By Atalia Omer, University of Notre Dame | –
(The Conversation) – The months since Hamas’ attacks on Oct. 7, 2023, have been excruciating ones for Israeli peace activists. As the country rallies behind the war effort, critics have been arrested and condemned by opponents who say the attacks proved how misguided the peace movement is.
But in activists’ eyes, the horrific violence of Oct. 7 and Israel’s sweeping military response only prove its urgency. Vivian Silver, who spent a decade leading Women Wage Peace – a solidarity group of Israelis and Palestinians – was one of several peace activists murdered that day. “If we want a future here, we have to make the conflict a thing of the past,” her son Yonatan Zeigen wrote in an op-ed after her death.
For some activists, in other words, Oct. 7 only underscored the urgency of their cause. Yet the peace movement has always been diverse and often fragmented. In reality, there are multiple movements, each with its own definition of peace. As a scholar of religion, ethics and politics, I have traced how divergent accounts of Israel’s founding connect to different visions of justice.
The ‘peace camp’
The Israeli demographics most associated with the “peace camp” are predominately Ashkenazi Jews, meaning they are descended from communities in Central and Eastern Europe.

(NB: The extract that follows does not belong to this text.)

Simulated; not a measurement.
{"series": "Interstitials diffusing along the coincidence interface of Al3Sc(111) with N-terminated WC-type TaN(0001)", "what_changes": "the moving element", "about": "These values are gathered from the members' own records, and the series may have further members that aren't given here. A pair of members is compared in the methods that have both. The methods disagree on it if two put it in opposite orders, each by more than any stated margin, and it's otherwise too close to tell if one is within that margin. Signs are counted likewise. A percentage is null where the mean size is within the margin. Agreement between methods doesn't show that they're right.", "quantities": [{"quantity": "migration barrier in the easiest direction, in eV", "methods_and_checks": ["r²SCAN forms and saddles in the DFT code, from a learned potential's search, with the other methods as single points on those structures, scaled to their own lattices. They're at 0 K, with one defect in a small periodic cell. Each migration barrier counts from the lowest state in its own cell, so an interface that binds the mover can have a higher one than the crystal and still carry more. A migration barrier leaves out the cost of forming the defect. Antisites weren't sought beside a guest, while one of the host's own defects stands for any small group that was found with that atom less or more. Guests weren't tried inside the liner or cap. This sort missed its lab check, of activation energies along wires' interfaces. We had no value for 1 more. Differences between liners or caps were off by 0.38 eV, or 107% of their measured size. Real liners and caps are often amorphous, and ours are crystals."], "members": [{"member": "the Al interstitial", "r²SCAN": 0.18, "PBEsol": 0.14, "RPBE": 0.15}, {"member": "the Sc interstitial", "note": "At the interface its lowest form is Sc on Al and what that has displaced, which in r²SCAN is 1.66 eV under the lowest listed one with no antisite. In the perfect crystal its lowest form is Sc on Al and what that has displaced, which in r²SCAN is 0.26 eV under the lowest listed one with no antisite. For the Sc interstitial, at the interface: its lowest form has an atom on another element's site, and might come apart. For the Sc interstitial, at the interface: its route along [10-1] passes a form with an atom on another element's site, and such routes weren't sought systematically. For the Sc interstitial, at the interface: it probably lies lower just beyond the searched zone, so it may not stay at the interface.", "r²SCAN": 2.75, "PBEsol": 2.62, "RPBE": 2.51}], "agreement": {"margin": 0.05, "all methods": {"on_each_member's_sign": {"agree": 2, "disagree": 0}, "on_each_pair's_order": {"agree": 1, "disagree": 0}}, "PBEsol against r²SCAN": {"on_each_member's_sign": {"agree": 2, "disagree": 0}, "on_each_pair's_order": {"agree": 1, "disagree": 0}, "mean_difference": -0.085, "mean_absolute_difference_as_percent_of_the_mean_size": 5.8, "mean_absolute_difference_in_changes_between_members_as_percent_of_their_mean_size": 3.5}, "RPBE against r²SCAN": {"on_each_member's_sign": {"agree": 2, "disagree": 0}, "on_each_pair's_order": {"agree": 1, "disagree": 0}, "mean_difference": -0.135, "mean_absolute_difference_as_percent_of_the_mean_size": 9.2, "mean_absolute_difference_in_changes_between_members_as_percent_of_their_mean_size": 8.2}}}, {"quantity": "segregation energy of the lowest state, in eV (negative where it's bound)", "methods_and_checks": ["r²SCAN forms and saddles in the DFT code, from a learned potential's search, with the other methods as single points on those structures, scaled to their own lattices. They're at 0 K, with one defect in a small periodic cell. Each migration barrier counts from the lowest state in its own cell, so an interface that binds the mover can have a higher one than the crystal and still carry more. A migration barrier leaves out the cost of forming the defect. Antisites weren't sought beside a guest, while one of the host's own defects stands for any small group that was found with that atom less or more. Guests weren't tried inside the liner or cap. This sort missed its lab check, of activation energies along wires' interfaces. We had no value for 1 more. Differences between liners or caps were off by 0.38 eV, or 107% of their measured size. Real liners and caps are often amorphous, and ours are crystals."], "members": [{"member": "the Al interstitial", "r²SCAN": -0.62, "PBEsol": -0.57, "RPBE": -0.57}, {"member": "the Sc interstitial", "note": "At the interface its lowest form is Sc on Al and what that has displaced, which in r²SCAN is 1.66 eV under the lowest listed one with no antisite. In the perfect crystal its lowest form is Sc on Al and what that has displaced, which in r²SCAN is 0.26 eV under the lowest listed one with no antisite. For the Sc interstitial, at the interface: its lowest form has an atom on another element's site, and might come apart. For the Sc interstitial, at the interface: its route along [10-1] passes a form with an atom on another element's site, and such routes weren't sought systematically. For the Sc interstitial, at the interface: it probably lies lower just beyond the searched zone, so it may not stay at the interface. For the Sc interstitial, in the perfect crystal: its lowest form has an atom on another element's site, and might come apart. For the Sc interstitial, in the perfect crystal: its route in any direction passes a form with an atom on another element's site, and such routes weren't sought systematically.", "r²SCAN": -2.06, "PBEsol": -1.94, "RPBE": -1.88}], "agreement": {"margin": 0.05, "all methods": {"on_each_member's_sign": {"agree": 2, "disagree": 0}, "on_each_pair's_order": {"agree": 1, "disagree": 0}}, "PBEsol against r²SCAN": {"on_each_member's_sign": {"agree": 2, "disagree": 0}, "on_each_pair's_order": {"agree": 1, "disagree": 0}, "mean_difference": 0.085, "mean_absolute_difference_as_percent_of_the_mean_size": 6.3, "mean_absolute_difference_in_changes_between_members_as_percent_of_their_mean_size": 4.9}, "RPBE against r²SCAN": {"on_each_member's_sign": {"agree": 2, "disagree": 0}, "on_each_pair's_order": {"agree": 1, "disagree": 0}, "mean_difference": 0.115, "mean_absolute_difference_as_percent_of_the_mean_size": 8.6, "mean_absolute_difference_in_changes_between_members_as_percent_of_their_mean_size": 9.0}}}, {"quantity": "migration barrier in the easiest direction less the perfect crystal's, in eV", "methods_and_checks": ["r²SCAN forms and saddles in the DFT code, from a learned potential's search, with the other methods as single points on those structures, scaled to their own lattices. They're at 0 K, with one defect in a small periodic cell. Each migration barrier counts from the lowest state in its own cell, so an interface that binds the mover can have a higher one than the crystal and still carry more. A migration barrier leaves out the cost of forming the defect. Antisites weren't sought beside a guest, while one of the host's own defects stands for any small group that was found with that atom less or more. Guests weren't tried inside the liner or cap. This sort missed its lab check, of activation energies along wires' interfaces. We had no value for 1 more. Differences between liners or caps were off by 0.38 eV, or 107% of their measured size. Real liners and caps are often amorphous, and ours are crystals."], "members": [{"member": "the Al interstitial", "r²SCAN": 0.1, "PBEsol": 0.1, "RPBE": 0.09}, {"member": "the Sc interstitial", "note": "At the interface its lowest form is Sc on Al and what that has displaced, which in r²SCAN is 1.66 eV under the lowest listed one with no antisite. In the perfect crystal its lowest form is Sc on Al and what that has displaced, which in r²SCAN is 0.26 eV under the lowest listed one with no antisite. For the Sc interstitial, at the interface: its lowest form has an atom on another element's site, and might come apart. For the Sc interstitial, at the interface: its route along [10-1] passes a form with an atom on another element's site, and such routes weren't sought systematically. For the Sc interstitial, at the interface: it probably lies lower just beyond the searched zone, so it may not stay at the interface. For the Sc interstitial, in the perfect crystal: its lowest form has an atom on another element's site, and might come apart. For the Sc interstitial, in the perfect crystal: its route in any direction passes a form with an atom on another element's site, and such routes weren't sought systematically.", "r²SCAN": 1.95, "PBEsol": 1.8, "RPBE": 1.73}], "agreement": {"margin": 0.05, "all methods": {"on_each_member's_sign": {"agree": 2, "disagree": 0}, "on_each_pair's_order": {"agree": 1, "disagree": 0}}, "PBEsol against r²SCAN": {"on_each_member's_sign": {"agree": 2, "disagree": 0}, "on_each_pair's_order": {"agree": 1, "disagree": 0}, "mean_difference": -0.075, "mean_absolute_difference_as_percent_of_the_mean_size": 7.3, "mean_absolute_difference_in_changes_between_members_as_percent_of_their_mean_size": 8.1}, "RPBE against r²SCAN": {"on_each_member's_sign": {"agree": 2, "disagree": 0}, "on_each_pair's_order": {"agree": 1, "disagree": 0}, "mean_difference": -0.115, "mean_absolute_difference_as_percent_of_the_mean_size": 11.2, "mean_absolute_difference_in_changes_between_members_as_percent_of_their_mean_size": 11.4}}}, {"quantity": "activation energy of that mover's dilute flux in the easiest direction less the perfect crystal's, in eV (with the segregation energy counted)", "methods_and_checks": ["r²SCAN forms and saddles in the DFT code, from a learned potential's search, with the other methods as single points on those structures, scaled to their own lattices. They're at 0 K, with one defect in a small periodic cell. Each migration barrier counts from the lowest state in its own cell, so an interface that binds the mover can have a higher one than the crystal and still carry more. A migration barrier leaves out the cost of forming the defect. Antisites weren't sought beside a guest, while one of the host's own defects stands for any small group that was found with that atom less or more. Guests weren't tried inside the liner or cap. This sort missed its lab check, of activation energies along wires' interfaces. We had no value for 1 more. Differences between liners or caps were off by 0.38 eV, or 107% of their measured size. Real liners and caps are often amorphous, and ours are crystals."], "members": [{"member": "the Al interstitial", "r²SCAN": -0.52, "PBEsol": -0.47, "RPBE": -0.48}, {"member": "the Sc interstitial", "note": "At the interface its lowest form is Sc on Al and what that has displaced, which in r²SCAN is 1.66 eV under the lowest listed one with no antisite. In the perfect crystal its lowest form is Sc on Al and what that has displaced, which in r²SCAN is 0.26 eV under the lowest listed one with no antisite. For the Sc interstitial, at the interface: its lowest form has an atom on another element's site, and might come apart. For the Sc interstitial, at the interface: its route along [10-1] passes a form with an atom on another element's site, and such routes weren't sought systematically. For the Sc interstitial, at the interface: it probably lies lower just beyond the searched zone, so it may not stay at the interface. For the Sc interstitial, in the perfect crystal: its lowest form has an atom on another element's site, and might come apart. For the Sc interstitial, in the perfect crystal: its route in any direction passes a form with an atom on another element's site, and such routes weren't sought systematically.", "r²SCAN": -0.1, "PBEsol": -0.14, "RPBE": -0.15}], "agreement": {"margin": 0.05, "all methods": {"on_each_member's_sign": {"agree": 2, "disagree": 0}, "on_each_pair's_order": {"agree": 1, "disagree": 0}}, "PBEsol against r²SCAN": {"on_each_member's_sign": {"agree": 2, "disagree": 0}, "on_each_pair's_order": {"agree": 1, "disagree": 0}, "mean_difference": 0.005, "mean_absolute_difference_as_percent_of_the_mean_size": 14.5, "mean_absolute_difference_in_changes_between_members_as_percent_of_their_mean_size": 21.4}, "RPBE against r²SCAN": {"on_each_member's_sign": {"agree": 2, "disagree": 0}, "on_each_pair's_order": {"agree": 1, "disagree": 0}, "mean_difference": -0.005, "mean_absolute_difference_as_percent_of_the_mean_size": 14.5, "mean_absolute_difference_in_changes_between_members_as_percent_of_their_mean_size": 21.4}}}]}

They also tend to be secular, meaning they do not closely observe traditional Jewish religious law.
Even within this larger camp, however, there are divergent perceptions of justice, shaped by how people understand the root causes of the conflict. Did it truly start in 1917, when a British lord promised a home for Jews? In 1948, with Israel’s War of Independence – which Palestinians experienced as the Nakba, their “catastrophe”? Or is the most important date 1967, when Israel occupied the Golan Heights, east Jerusalem, the West Bank and the Gaza Strip?
For the most part, this “peace camp” believes “Israel proper” consists of land within the “Green Line,” set by the armistice agreements at the end of the 1948 war. The Green Line does not include the territories Israel has occupied since the end of the 1967 war, which most of the peace camp considers a morally wrong occupation.
More broadly, their vision is grounded in preserving Israel as a democracy with a Jewish majority. This necessitates the creation of a sovereign Palestinian nation-state in the occupied territories.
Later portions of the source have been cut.